Sources: Vitali Sets, Axiom of Choice on Wikipedia, http://homepage.univie.ac.at/erhard.reschenhofer/pdf/probstat/P_A.pdf
The utility of the Lebesgue Measure has been described in the previous two posts. To briefly summarize, the Lebesgue measure provides a more general notion of the "size" of a set in space that matches up with the intuitive notions of length, area and volume in 1, 2, and 3 dimensions, respectively, as well as preserving natural properties such as the volume of a union of disjoint sets being the sum of volumes of the individual sets. It even goes beyond these notions to measure countable and uncountable sets, manifolds, and even fractals of various sorts. However, under certain assumptions, there exist sets which cannot be consistently assigned a Lebesgue Measure. Such sets and the validity of the underlying assumption necessary for their existence are discussed in this post.
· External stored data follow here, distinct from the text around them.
{"compound": "Zn16PdHf15O48", "space_group": "R3", "system": "(10-14) surface", "method": "r2SCAN", "remark": "may be polar", "surface energy [J/m2]": 1.57}
{"compound": "Ba₂(SO₄)₂·H₂O", "space_group": "P1", "method": "r2SCAN", "density [g/cm³]": 3.50, "cohesive energy [eV/atom]": 4.78}
{"compound": "CuMnO₃", "space_group": "P1̄", "method": "r²SCAN+U", "volume [Å³/atom]": 9.7}
{"compound": "FGa₈HN₈O₃Zn₃", "space_group": "Cmc2₁", "method": "HSE06+D3", "volume [Å³/atom]": 11.2}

crystal; symmetry; case; experiment; functional; remark; result
antipovite (Cu5O2(PO4)2); -; -; -; r²SCAN+U; -; net magnetic moment 0.00 μB/atom
BiCd2SbO6; R3, no. 146; -; -; r²SCANh; -; net magnetic moment 0.00 μB/atom
TlMnTeO6; P312, no. 149; -; -; r2SCAN; -; "density 6.86 g/cm³; energy above competing phases 34 meV/atom; cohesive energy 4.04 eV/atom; states at Fermi level 0.22 per eV per atom"
Ba3Fe2O6; I4/mmm, no. 139; -; -; r²SCAN+rVV10; -; net magnetic moment 0.00 μB/atom
In4Sn3O12; P-1; -; "In4Sn3O12 (R-3): optical gap 3.5 eV (rough estimate from transmission spectrum, degenerate n-type sputtered film, optical transmission); In4Sn3O12 (alloy, R-3): optical gap 3.8 eV (film, UV absorption edge); In4Sn3O12 (rhombohedral, fluorite-related, R-3): density 7.3 g/cm³ (theoretical (X-ray) density)"; HSE06; -; "computed least direct gap 2.86 eV; computed band gap with spin-orbit coupling 2.83 eV; density 7.27 g/cm³; energy above competing phases 46 meV/atom"
InAlN2; Pmc21, no. 26; (100) facet; -; r2SCAN; -; surface energy 1.85 J/m2
Bi2SbTe3; P-3m1; -; -; HSE06 with spin-orbit coupling; -; computed band gap 0.00 eV
HfTa3C4; Pm-3m, no. 221; -; -; LDA; -; formation energy -0.79 eV/atom
DyBi3O6; R-3, no. 148; -; -; r2SCAN; 4f moments left out; net magnetic moment 0.00 μB/atom
Ni3Bi2S2; C2/m, no. 12; (001) facet, treated as non-magnetic; -; r2SCAN; -; surface energy 0.25 J/m2
AgIn2AsS2; I-4m2, no. 119; F_i; -; the study of a defect (r²SCAN+rVV10, against HSE06's band edges); -; "defect's formation energy in mid-gap, under the growth that favours it 1.09 eV; interstitial's formation energy in mid-gap, from its element -2.46 eV"
HfCuSi2; P4/nmm, no. 129; -; -; r2SCAN; -; bulk modulus 143 GPa
La2MgPtO6; P21/c; (11-3) surface; -; r2SCAN; -; surface energy 1.53 J/m2
SmBiTe3; R3m, no. 160; -; -; HSE06+D3; -; "density 7.53 g/cm³; energy above competing phases 71 meV/atom"
AgIn3Sb2Te2; P-4m2, no. 115; -; -; r2SCAN; -; formation energy -0.30 eV/atom
CaPdSi; P21/c, no. 14; compare: mixture; -; RPBE against the same mixture relaxed again; -; energy in RPBE above the mixture of its competing phases 4 meV per atom
Cu3TiO6; C2/m; -; -; r2SCAN; -; net magnetic moment 0.00 μB/atom
Y6FeBi2; P-62m; (10-10) surface; -; r2SCAN; -; surface energy 0.83 J/m2
YB2C2; P4/mbm, no. 127; -; bulk modulus 116 GPa (polycrystal); r2SCAN; -; bulk modulus 185 GPa
ScRuB2; Pnma, no. 62; (101) facet; -; r2SCAN; -; work function 2.94 eV
MgZr2Ag; P4mm, no. 99; -; -; r2SCAN; -; bulk modulus 78 GPa
Cu2InAlTe2Se2; C2, no. 5; -; -; HSE06; -; computed band gap 1.29 eV
kesterite Cu2MgSnSe4; -; -; -; an optimally tuned hybrid (PBE-based); -; "tuned share of exact exchange at short range 24.6 %; spread of the Wannier function that it's tuned on 4.75 Å²"
delafossite CuFeO2; R-3m, no. 166; -; -; r²SCAN+U (on a learned potential's structures, which DFT didn't relax again where its forces were small, with any size correction from that potential's own relaxations); here with no correction for the supercell's size; migration barrier for O by vacancies along the easiest path 0.70 eV
BaIn2Te4; Cccm; -; -; HSE06+D3; -; formation energy -0.91 eV/atom
Zn16Hf15MoO48; P1, no. 1; -; -; r2SCAN; the magnetic order is undecided; "largest atomic moment 1.05 μB; magnetisation 0.02 T; lead of parallel spins over the best other order 0.0 meV per magnetic atom"
sillenite-type Bi12SiO20; -; -; band gap 3.25 eV (single crystal, spectroscopic ellipsometry); HSE06; -; computed band gap 3.61 eV
CuMgO2; Cmme, no. 67; -; -; r2SCAN; -; bulk modulus 161 GPa
SrHf3N4; P63/mmc, no. 194; -; -; r2SCAN; -; "shear modulus 147 GPa; Young's modulus 358 GPa"
CaRu2B2C; I4/mmm; -; -; r2SCAN; -; formation energy -0.16 eV/atom
Pd5GaAs; P4/mmm, no. 123; (111) facet; -; r2SCAN; -; surface energy 1.45 J/m2
ScGa31O48; R3, no. 146; -; -; B3LYP; -; formation energy -2.00 eV/atom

Calculations on B1 CdS with r2SCAN yield an incompressibility of 82 GPa. In the lab, CdS (wurtzite, P63mc) shows a bulk modulus of 62 GPa (298 K).

With r2SCAN, we obtain for LaThCo4 (Pmmm) an incompressibility of 100 GPa.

For the construction of these Lebesgue non-measurable sets or Vitali Sets, one must assume one of the most dubious and controversial statements in mathematics: the axiom of choice.
The axiom of choice is not by any means specific to measure theory, but rather is an axiom of set theory, and therefore lies at the foundation of mathematics. The axiom, put informally, is the seemingly innocent statement below:
For any family of sets, there exists a way of choosing (hence the name "axiom of choice") one member from each set in the family.
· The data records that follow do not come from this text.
crystal, space group, case, method, remark, result, experiment
SnTa2, I4/mmm, -, PET-OMAD-S (machine-learned potential), -, Hill shear modulus 69.71 GPa; E_Hill 184.4 GPa; stiffness matrix element C11 229.9 GPa; stiffness matrix element C12 186.3 GPa; stiffness matrix element C13 106.7 GPa; stiffness matrix element C33 299.7 GPa, -
SrCuSbF, P4/nmm, -, HSE, -, theoretical bandgap energy 0.0 eV, -
yttrium antimonide, P6_3/mmc, -, GGA-PBEsol, -, volume 28 Å³ per atom, YSb (Fm-3m): volume = 29.28 Å³/atom (diffraction)
Ga2CaSiN4, I-42m, -, GGA-PBEsol, -, elastic Debye temperature θD 564.6 K, -
Ga5IrSc, P4/mmm, -, r²SCAN, -, theoretical bandgap energy 0.0 eV, -
Mg3RbKGeP4, P2, -1.2% uniaxial deformation along [001], DFT-LDA, -, volume 24 Å³ per atom, -
YTiPO, P4/nmm, -, r²SCAN, -, formation energy -2.3 eV atom⁻¹, -
scheelite-type scandium vanadate, I4_1/a, +0.75% isotropic strain within the (001) plane, r²SCAN, without LO-TO splitting, top zone-centre optical mode 831 cm^-1, "unstrained ScVO4 (I41/a): highest zone-centre phonon = 826.1 cm⁻¹ (powder, Raman)"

First-principles data

We ran SevenNet-l3i5 (machine-learned potential) on IrCoNiSi6 [I4mm, no. 107] and found that its mean atomic volume is 14 A^3/atom.
We ran PBE on SrCa2F6 [I4/mmm] (+2% biaxial strain in the (001) plane) and found that its mean atomic volume is 15 A^3/atom.
We ran PBE on NdCo8As2 [C2/m] and found that its mean atomic volume is 13 A^3/atom.
We ran PBE on ZrSiSe [P4/nmm] and found that its mean atomic volume is 19 A^3/atom. In experiments on it, the volume is 18.30 Å³/atom (diffraction).
We ran r2SCAN on W2MoGeSi5 [Cm, no. 8] (+2% biaxial strain parallel to (001)) and found that its mean atomic volume is 14 A^3/atom.
We ran PET-MAD-S 1.6 (machine-learned potential) on GeSi3C4 [Cm, no. 8] and found that its mean atomic volume is 11 A^3/atom.
When Ge4Si [Imma] (+3% biaxial strain in the (001) plane) is calculated with PBEsol, the mean atomic volume is 23 A^3/atom.
When NbTiSe4 [Pmn21] is calculated with r2SCAN, the mean atomic volume is 22 A^3/atom.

First-principles data

* C17H13NO4 [P21]: r2SCAN + SOC valence-band spin splitting Δ_v 0.00 meV, energy separation of the spin-split conduction bands 0.00 meV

Slightly more formally, it states that for any set X containing only nonempty sets as members, there exists a choice function f which selects exactly one member from each member of X. Of course, there may be many choice functions for a collection X of sets; the axiom simply guarantees that at least one exists. For example, set
X = {x1,x2,x3} = {{4,5,6},{1,4,7},{2,7,9}}. A choice function on this collection of sets maps each subset of X to one of its members. For example, one could have
f(x1) = f({4,5,6}) = 4, and the function would be similarly defined on x2 and x3.
The act of selecting one member from each of a class of sets seems completely natural and perhaps even fundamental. It seems impossible to imagine a collection of sets where such a choice function would not be possible. Yet the axiom of choice implies the existence of a set that is not measurable by the Lebesgue Measure, and therefore has no definable volume. That such a set exists and can be embedded in a "well-behaved" space like Rn seems surprising, almost contradictory. Without further ado, let us construct a Vitali Set.
For simplicity, the Vitali Set considered will be in R1. The first step in constructing a Vitali Set relies on a concept called a quotient group, specifically the quotient of the real numbers and the rational numbers, denoted R/Q.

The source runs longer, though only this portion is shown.